> What to work on
Among the lines of data below, reproduce only those from the one with "Ga₂IrLi; -; (110)-oriented" through the one with "ordered NaCl₀.₈Br₀.₂; R3̄m;", exactly as they stand, both ends included.

> Records shown
Computed values

compound & symmetry & case & functional & average volume per atom [A^3/atom] & lab value \\
\hline
Fe$_2$HfO$_4$ & Fd-3m, cubic & - & GGA-PBE & 12 & - \\
AlBSb2 & Amm2 & - & DFT-LDA & 22 & - \\
INa & Fm-3m, cubic & - & GGA-PBEsol & 33 & volume = 33.90 Å³/atom (diffraction) \\
orthorhombic Ag$_3$Sn & - & [001] axis strained uniaxially by +1.6% & DFT-LDA & 18 & unstrained Ag3Sn (Pmmn): volume = 18.49 Å³/atom (diffraction) \\
Ga$_4$P$_3$Sb & Amm2, orthorhombic & - & GGA-PBE & 23 & - \\
MoO$_6$Re & P4/mmm, tetragonal & (001) in-plane biaxial strain of +1.6% & PET-OMat-S (machine-learned potential) & 14 & - \\
Hf$_3$O$_8$Sn & Immm, orthorhombic & - & r2SCAN+D3(BJ) & 12 & - \\
AuNi$_5$Sn$_2$ & Amm2, orthorhombic & - & GGA-PBEsol & 13 & - \\
rock-salt TiN & Fm-3m & +1.5% uniaxial strain along [001] & MEAM (force field) & 10 & unstrained TiN (Fm-3m): volume = 9.49 Å³/atom (diffraction) \\
S$_5$TaV & I4mm, tetragonal & at 4 GPa & r²SCAN & 29 & - \\
Sc2HfGeO7 & Cmc21 & - & GGA-PBE & 12 & - \\
GaGe & I-4m2, tetragonal & - & GGA-PBEsol & 18 & - \\
LiNa2SbI6 & P4/m & - & SevenNet-l3i5+D3(BJ) (machine-learned potential) & 37 & - \\
CaTiO3 & P4mm & - & PBE+U & 12 & CaTiO3 (Pnma): volume = 11.17 Å³/atom (298 K, diffraction) \\
tetragonal AuCl$_3$Cs perovskite & - & [001] axis strained uniaxially by +0.8% & GGA-PBEsol & 29 & unstrained AuCl3Cs (I4/mmm): volume = 30.49 Å³/atom (diffraction) \\
γ-CMo & P-6m2, hexagonal & at 12 GPa & GGA-PBE & 10 & - \\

Compound; Symmetry; System; lab value; Functional; Remark; Result
Hf5CN4; Immm; neutral Hf vacancy (site 2 of 3), 30-atom cell, from the pure elements; -; PET-MAD-S 1.6 (machine-learned potential); -; defect formation enthalpy ΔHf 3.3 eV
CaF₂; -; (111)-oriented film, about 9 Å thick; -; hybrid DFT (HSE06); -; calculated VBM–CBM gap 8.6 eV
Ge₂BiSb₃Te₈; Cm; -; -; rev-vdW-DF2; -; ΔHf -0.1 eV per atom
Zn₄CdMgO₆; P3m1; -; -; DFT (PBE); -; hole effective mass (harmonic mean over directions) 0.462 m0
(101̄0) ordered Sn₀.₅Ge₀.₅ surface; P6₃mc; 11.2 Å film, hydrogen-capped; -; r2SCAN+D3(BJ); -; ionization potential (IP) 4.5 eV
Fe3Co5Pt2; P4/mmm; Ga substituting for Fe (site 1 of 2), 8.33% Ga; -; DFT (r2SCAN); -; "electronic DOS in a window of about ±0.4 eV centered on the Fermi energy 0.538 states/eV per atom; electron spin polarization in an energy window around EF -52.82 %; net magnetic moment of the simulation cell (spin only) 72.42 μB; maximum atom-resolved spin moment 3.056 μB"
Ga₂IrLi; -; (110)-oriented film, about 8 Å thick; -; r2SCAN+rVV10; -; electronic DOS in a window of about ±0.2 eV centered on the Fermi energy 0.380 states/eV per atom
(112̄0) ordered HgSe₀.₅Te₀.₅ surface; P3m1; 4.4 Å film; -; RPBE+D3(BJ); -; electron affinity χ 3.1 eV
ordered Si₁.₅Ge₀.₅C; P2₁; substitutional nitrogen impurity at the carbon site (N_{C}) (site 1 of 2), 1 in 8; -; DFT (PBE); doubtful: it includes the strain energy of another functional's geometry; substitution energy -0.3 eV
BC8 Ge; -; gallium on a lattice site (Ga_{Ge}), 1 in 32; -; DFT (LDA); -; electronic DOS in a window of about ±0.4 eV centered on the Fermi energy 0.177 states/eV per atom
(1 1 0) Heusler InCo₂Fe surface; Fm3̄m; 6.2 Å film; -; DFT (PBEsol); -; magnetic moment per atom 1.3 μB/atom
(1 0 0) AlGa₂AsSb₂ surface; Imm2; 8.6 Å film; -; DFT (PBE); -; ionization potential (IP) 4.7 eV
TaZrS4; P2/m; -; -; DFT (PBEsol); -; electronic DOS in a window of about ±0.4 eV centered on the Fermi energy 0.348 states/eV per atom
Al₃Co; P4/mmm; -; -; DFT (PBE); -; calculated VBM–CBM gap 0.0 eV
ordered AlAs₀.₅P₀.₅; P3m1; neutral aluminum-site vacancy (V_{Al}) (next to 1 As and 3 P), 32-atom cell, from the pure elements; -; PET-OMat-S (machine-learned potential); -; defect formation enthalpy ΔHf 4.5 eV
ordered NaCl₀.₈Br₀.₂; R3̄m; -; -; DFT (PBEsol); -; "unit-cell parameter a 4.000 Å; unit-cell edge length c 49.00 Å"
(1 0 0) ThCr2Si2-type Pd₂BaAs₂ surface; -; 9.0 Å film; -; DFT (PBE); -; "mean distance to the closest neighbouring atom 2.668 Å; slab thickness between the outermost nuclei 7.105 Å; closest atom–atom distance 2.519 Å"
Sn₄ZnMgCd₂O₁₂; R3; -; -; MACE-MPA-0 (machine-learned potential); -; "shear modulus (VRH average) 45.93 GPa; Hill Young's modulus EH 123.6 GPa; second-order elastic constant C11 253.9 GPa; second-order elastic constant C12 123.8 GPa; second-order elastic constant C13 77.43 GPa; second-order elastic constant C33 175.2 GPa"
InBiMnTe₄; R3m; two-dimensional crystal, 1 layer; -; DFT (LDA); -; magnetic moment per atom 0.7 μB/atom
SrInAl2Sb; P3m1; (11-20) surface, 9.0 Å film; -; DFT (PBEsol); -; "mean distance to the closest neighbouring atom 2.872 Å; slab thickness between the outermost nuclei 7.133 Å; closest atom–atom distance 2.743 Å"
(0001) hcp In surface; -; 15.8 Å film; In (I4/mmm): mean surface energy = 0.6 J/m²; DFT (LDA); doubtful: it includes the strain energy of another functional's geometry; surface energy σ 0.5 J/m^2
(1 0 0) theta-Al₂O₃ surface; C2/m; 22.9 Å film; Al2O3 (phase not stated): mean surface energy = 0.905 J/m² (face); DFT (PBE); doubtful: it includes the strain energy of another functional's geometry; surface energy σ 0.7 J/m^2
ordered MoS₀.₅Se₁.₅; Pmn2₁; two-dimensional crystal, 1 layer; -; PET-MAD-S 1.6+D3(BJ) (machine-learned potential); -; ΔHf -0.7 eV per atom
Li₃NaC₂O₆; C2/m; -; -; DFT (PBE); -; volume 12 Å^3/atom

> Problem solution
Ga₂IrLi; -; (110)-oriented film, about 8 Å thick; -; r2SCAN+rVV10; -; electronic DOS in a window of about ±0.2 eV centered on the Fermi energy 0.380 states/eV per atom
(112̄0) ordered HgSe₀.₅Te₀.₅ surface; P3m1; 4.4 Å film; -; RPBE+D3(BJ); -; electron affinity χ 3.1 eV
ordered Si₁.₅Ge₀.₅C; P2₁; substitutional nitrogen impurity at the carbon site (N_{C}) (site 1 of 2), 1 in 8; -; DFT (PBE); doubtful: it includes the strain energy of another functional's geometry; substitution energy -0.3 eV
BC8 Ge; -; gallium on a lattice site (Ga_{Ge}), 1 in 32; -; DFT (LDA); -; electronic DOS in a window of about ±0.4 eV centered on the Fermi energy 0.177 states/eV per atom
(1 1 0) Heusler InCo₂Fe surface; Fm3̄m; 6.2 Å film; -; DFT (PBEsol); -; magnetic moment per atom 1.3 μB/atom
(1 0 0) AlGa₂AsSb₂ surface; Imm2; 8.6 Å film; -; DFT (PBE); -; ionization potential (IP) 4.7 eV
TaZrS4; P2/m; -; -; DFT (PBEsol); -; electronic DOS in a window of about ±0.4 eV centered on the Fermi energy 0.348 states/eV per atom
Al₃Co; P4/mmm; -; -; DFT (PBE); -; calculated VBM–CBM gap 0.0 eV
ordered AlAs₀.₅P₀.₅; P3m1; neutral aluminum-site vacancy (V_{Al}) (next to 1 As and 3 P), 32-atom cell, from the pure elements; -; PET-OMat-S (machine-learned potential); -; defect formation enthalpy ΔHf 4.5 eV
ordered NaCl₀.₈Br₀.₂; R3̄m; -; -; DFT (PBEsol); -; "unit-cell parameter a 4.000 Å; unit-cell edge length c 49.00 Å"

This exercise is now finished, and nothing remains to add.